I read a little “coaching” type column this morning. You know the drill. It was one of those pieces where the blogger gives you some important life lesson. A way to better yourself, each and every day.
Not like here, where we talk about important things like the fact that Hares are born with fur, and they can see. And those Rabbits? They are born ‘naked’ and blind.
Anyway, the article. The entire subject suggested this piece of advice: “Today, I will focus on the thing that is most important.”
It said we need to drill down and make this our center.
Call me Problematic Polly, but this seems like an undo-able task to me. First and foremost, if you really narrow things down, “breathing” is our most important activity. I mean, we have ten zillion bodily functions that are all required for us to merely exist. In every single moment. Most of which, we don’t have to think about. Miraculously, they just happen. If we are in good working order, that is. But the breathing thing is one activity we can control and regulate.
But let’s throw that one out, and call “breathing” a normal bodily function.
Back to the phrase. Today I will focus on the thing that is most important.
Again. This seems too much for me. How can one ever decide what is most important? This world is a very big place and the sheer volume of things occurring in any given moment is phenomenal.
Most of us can put these in bulky classifications: Family, Friends, Work, Home, Spirituality, Self-Purpose, Life-Survival. But within those are a blue million sub-categories. If you have 12 grandchildren, you can’t be with all of them, equally, at once, for instance.
And then there are other planetary things. Which are way up there. As an example, take those islands off the West-Coast of Australia. On one of them is a lake. Lake Hillier to be exact. The water, the color of the lake, is a bright, bubble-gum pink. I’m told it is the only colored lake in the world. But here is the thing. Scientists have not yet determined what causes Hillier to be such a bright pink. We have to find out.
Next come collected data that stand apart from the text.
Computed values

[r2SCAN+U] Na2Mn2As3O11 (space group P1), element: Na: calculated Eg (Na fully extracted) = 1.95 eV
[r2SCAN+rVV10] VNaCsSe3 (space group Cmcm): calculated Eg (Na fully extracted) = 0.00 eV
[r2SCAN+U] pyroxene MnNaGe2O6: calculated Eg (Na fully extracted) = 2.06 eV
[r2SCAN+U] Na2Mn3(AsO4)3 (space group C2/c), element: Na: calculated Eg (Na fully extracted) = 1.37 eV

Simulation summary

TiCO4 (space group P63mc) by LDA (remark: doubtful) → hole eff. mass (directional harmonic avg.) 1.528 m0
Ga3TeSeS, sheet, +3% biaxial strain in its plane by PBE → hole eff. mass (directional harmonic avg.) 2.181 m0
GeSi2O6 (space group C2) by MS2 (remark: doubtful) → hole eff. mass (directional harmonic avg.) 3.329 m0
Pb3ZrTi2O9 (space group P4mm) by PBE → hole eff. mass (directional harmonic avg.) 0.622 m0, Voigt–Reuss–Hill shear modulus 31.49 GPa, polycrystalline Young's modulus (Hill) 80.13 GPa, elastic stiffness c11 174.3 GPa, elastic stiffness c12 76.69 GPa
Ba2AlTaO6 (space group P4/mmm), +2% biaxial strain in the (100) plane by LAK → hole eff. mass (directional harmonic avg.) 1.501 m0, strain-induced change in total energy 8.861 meV/atom, half-trace of the in-plane stress tensor (compression negative) 5.471 GPa
CdZnS2 (space group P-4m2), -1% uniaxial strain along [110] by PBEsol → hole eff. mass (directional harmonic avg.) 0.330 m0, strain-induced change in total energy 0.241 meV/atom, uniaxial stress σ (positive in tension) -0.359 GPa
NaBiS2 (space group R-3m) by PBE (remark: doubtful) → hole eff. mass (directional harmonic avg.) 0.869 m0
SnHfO2S (space group P4/mmm), at 6 GPa by GLLB-SC → hole eff. mass (directional harmonic avg.) 0.141 m0
In4SiGe3O14 (space group R-3m), -2% uniaxial strain along [1-100] by r²SCAN (remark: doubtful) → hole eff. mass (directional harmonic avg.) 2.502 m0
Cu2PbO2 (space group C2/c), +3.38% shear strain between [001] and [010] by PBEsol (remark: doubtful) → hole eff. mass (directional harmonic avg.) 1.352 m0
WMo3Te8 (space group Imm2) by r²SCAN (remark: doubtful) → hole eff. mass (directional harmonic avg.) 1.356 m0
cubic perovskite BaTiO3 by rev-vdW-DF2 → hole eff. mass (directional harmonic avg.) 1.091 m0
CdZn3O4 (space group Cm), at 8 GPa by r²SCAN → hole eff. mass (directional harmonic avg.) 0.443 m0
HfZrSn2O8 (space group Pm), on the lattice of HfZrTi2O8 by PBE (remark: doubtful) → hole eff. mass (directional harmonic avg.) 5.590 m0
α-Si3N4, -0.5% biaxial strain in the (0001) plane by PBE (remark: doubtful) → hole eff. mass (directional harmonic avg.) 1.454 m0
zinc-blende GaP (space group F-43m), -2% uniaxial strain along [110] by LDA → hole eff. mass (directional harmonic avg.) 0.218 m0, strain-induced change in total energy 3.656 meV/atom, uniaxial stress σ (positive in tension) -2.979 GPa [experiment: unstrained GaP (F-43m): hole mass = 0.5 m_e (298 K)]
Hf4PtS2Se8 (space group P3m1) by r²SCAN+D3(BJ) → hole eff. mass (directional harmonic avg.) 1.638 m0
Li5SbO5 (space group C2/m) by GLLB-SC (remark: doubtful) → hole eff. mass (directional harmonic avg.) 1.563 m0
CdCaF4 (space group Cmmm) by PBE (remark: doubtful) → hole eff. mass (directional harmonic avg.) 2.416 m0
Ga2AlN3 (space group P3m1), at 6 GPa by PBEsol → hole eff. mass (directional harmonic avg.) 0.630 m0
Sc2InGaO6 (space group Cm) by PBE (remark: doubtful) → hole eff. mass (directional harmonic avg.) 1.640 m0
ScAl2B2N5 (space group R3m) by PBEsol → hole eff. mass (directional harmonic avg.) 0.795 m0
Cs2MnSe2 (space group Ibam) by LDA (remark: doubtful) → hole eff. mass (directional harmonic avg.) 1.479 m0
WMoTe4 (space group P-6m2), at 1.5 GPa by rev-vdW-DF2 (remark: doubtful) → hole eff. mass (directional harmonic avg.) 1.386 m0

| Compound | Symmetry | System | Theory | Remark | Result |
|---|---|---|---|---|---|
| HfZr₃O₈ | I4̄2m | +2.25% (001) biaxial strain, out-of-plane dimension fixed | PBE | doubtful | minimum first-shell coordination distance d_min of Hf 2.102 Å; maximum distance from Hf to its first-shell neighbors 2.102 Å |
| Hf₂Nb₃C₂N₃ | C2/m | - | PBEsol | - | minimum first-shell coordination distance d_min of Hf 2.181 Å; maximum distance from Hf to its first-shell neighbors 2.268 Å |
| monoclinic HfO2 | P21/c | - | PBEsol | - | minimum first-shell coordination distance d_min of Hf 2.033 Å; maximum distance from Hf to its first-shell neighbors 2.218 Å |
| Pb₃ZrHfSnO₉ | Pm | - | PBEsol | - | minimum first-shell coordination distance d_min of Hf 1.990 Å; maximum distance from Hf to its first-shell neighbors 2.180 Å |
| Hf2ZrMoC4 | C2/m | - | PBE | - | minimum first-shell coordination distance d_min of Hf 2.285 Å; maximum distance from Hf to its first-shell neighbors 2.332 Å |
| HfSe₂ | P2₁/c | - | PBE | - | minimum first-shell coordination distance d_min of Hf 2.619 Å; maximum distance from Hf to its first-shell neighbors 2.818 Å |
| Hf₂ZrTiSi₄ | Pm | - | PBEsol | - | minimum first-shell coordination distance d_min of Hf 2.648 Å; maximum distance from Hf to its first-shell neighbors 2.906 Å |
| HfWO4 | P21 | - | PBE | doubtful | minimum first-shell coordination distance d_min of Hf 2.042 Å |
| HfTi₃O₈ | C2/m | - | PBEsol | - | minimum first-shell coordination distance d_min of Hf 2.066 Å; maximum distance from Hf to its first-shell neighbors 2.069 Å |
| HfTa5C6 | C2/m | - | PBE | - | minimum first-shell coordination distance d_min of Hf 2.279 Å; maximum distance from Hf to its first-shell neighbors 2.283 Å |
| HfCl4 | P2/c | - | PBE+D3(BJ) | - | minimum first-shell coordination distance d_min of Hf 2.308 Å; maximum distance from Hf to its first-shell neighbors 2.647 Å |
| HfVO₄ | Pc | - | PBEsol | - | minimum first-shell coordination distance d_min of Hf 2.032 Å; maximum distance from Hf to its first-shell neighbors 2.236 Å |
| HfTiN₂ | C2 | - | PBEsol | - | minimum first-shell coordination distance d_min of Hf 2.176 Å; maximum distance from Hf to its first-shell neighbors 2.226 Å |
| HfTaSe₄ | C2/m | - | PBE+D3(BJ) | - | minimum first-shell coordination distance d_min of Hf 2.646 Å; maximum distance from Hf to its first-shell neighbors 2.655 Å |
| Hf₂TiSiO₈ | I4̄m2 | [110] axis strained uniaxially by -1.2% | PBEsol | doubtful | minimum first-shell coordination distance d_min of Hf 2.058 Å |
| Hf₂TiGeSi₄ | Pm | - | PBE | - | minimum first-shell coordination distance d_min of Hf 2.710 Å; maximum distance from Hf to its first-shell neighbors 3.112 Å |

Compound  Space group  System  Functional  Remark  Result
dissociative electron attachment to gas-phase ZnI yielding I⁻ and Zn  -  -  r2SCAN-D4//ωB97X-D3(BJ)  not checked against measurements  thermochemical onset at 0 K -1.71 eV
a free-standing (101) film of 6 cation layers cut from tetragonal (P42/nmc) Hf0.5Zr0.5O2  -  indexed on a 3.6 × 3.6 × 5.2 Å cell, Hf and Zr in alternate planes, bare, doped with 2 N for O and 1 O vacancy per 45 Å² cell, dopants in the second cation layer  r2SCAN+rVV10  not checked against measurements; the doped film is only metastable  energy to dissolve nitrogen, consuming NH3 and producing H2O 2.413 eV per N; ΔE_vac(doped) − ΔE_vac(undoped) with ΔE_vac taken as dopant-side face minus far face -1.02 eV
C  Fd-3m, cubic  substitutional Cu impurity, defect conc. 1E20/cm3, q = -1, 2 unpaired e⁻, excl. free-carrier scattering  PBEsol (partly with r2SCAN force constants) + T-matrix and Boltzmann transport  the same calculation in r2SCAN missed its lab check on dopants that give free carriers; leaves out scattering by the defect's spin or reorientation; rough, as its spin state depends on the k-points  κL at 200 K 619 W/(m K); κL at 400 K 382 W/(m K); κL at 600 K 354 W/(m K)
interstitial O in amorphous InGaZnO4 of low density (5.53 g/cm³)  -  at a site where it rests at charge 0 as a peroxide ion, with O bonded to Zn at 1.89 Å, In at 2.10 Å, and O bonded to Ga at 1.88 Å, Zn at 2.13 Å, Fermi level at the conduction band minimum, against ½O2  HISS  a learned potential made the glass; not checked against measurements, and a related check on crystals missed; a single hole may be bound too weakly; one site in one model; includes a lasting rearrangement of the glass  E_f (q = -1) 0.05 eV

Now. I don’t know about you, but this seems pretty pressing to me.
And since we are on the island thing. There is an uninhabited island in the Bahamas. It is called Pig Beach, and for good reason. It is populated entirely by swimming pigs. Nobody really knows how they got there. But. There it is. Another big item by my standards. Swimming Pigs with an island of their own? I smell hints of Orwell’s Animal Farm.
I could go on innumerably here. But perhaps we should all take this next one into consideration. It has to do with the lovely, and wonderful, Marge Simpson. Originally, her hair style was designed that way — all big and upright — because the creator, Matt Groening wanted to hide her rabbit ears.
Marge Simpson. Rabbit ears.
That means she was born naked, and blind.
Which. Logically. Leads us to the very next supposition.
We are all either like Rabbits. Or Hares.
And that my friends, should be our greatest concern.
Are we born blind, and learn to see?
Or do we come in seeing, and end up losing our sight?
“The most pathetic person in the world is some one who has sight but no vision.”
― Helen Keller
“You can find something truly important in an ordinary minute.”
― Mitch Albom, For One More Day
“The most beautiful thing we can experience is the mysterious. It is the source of all true art and all science. He to whom this emotion is a stranger, who can no longer pause to wonder and stand rapt in awe, is as good as dead: his eyes are closed.”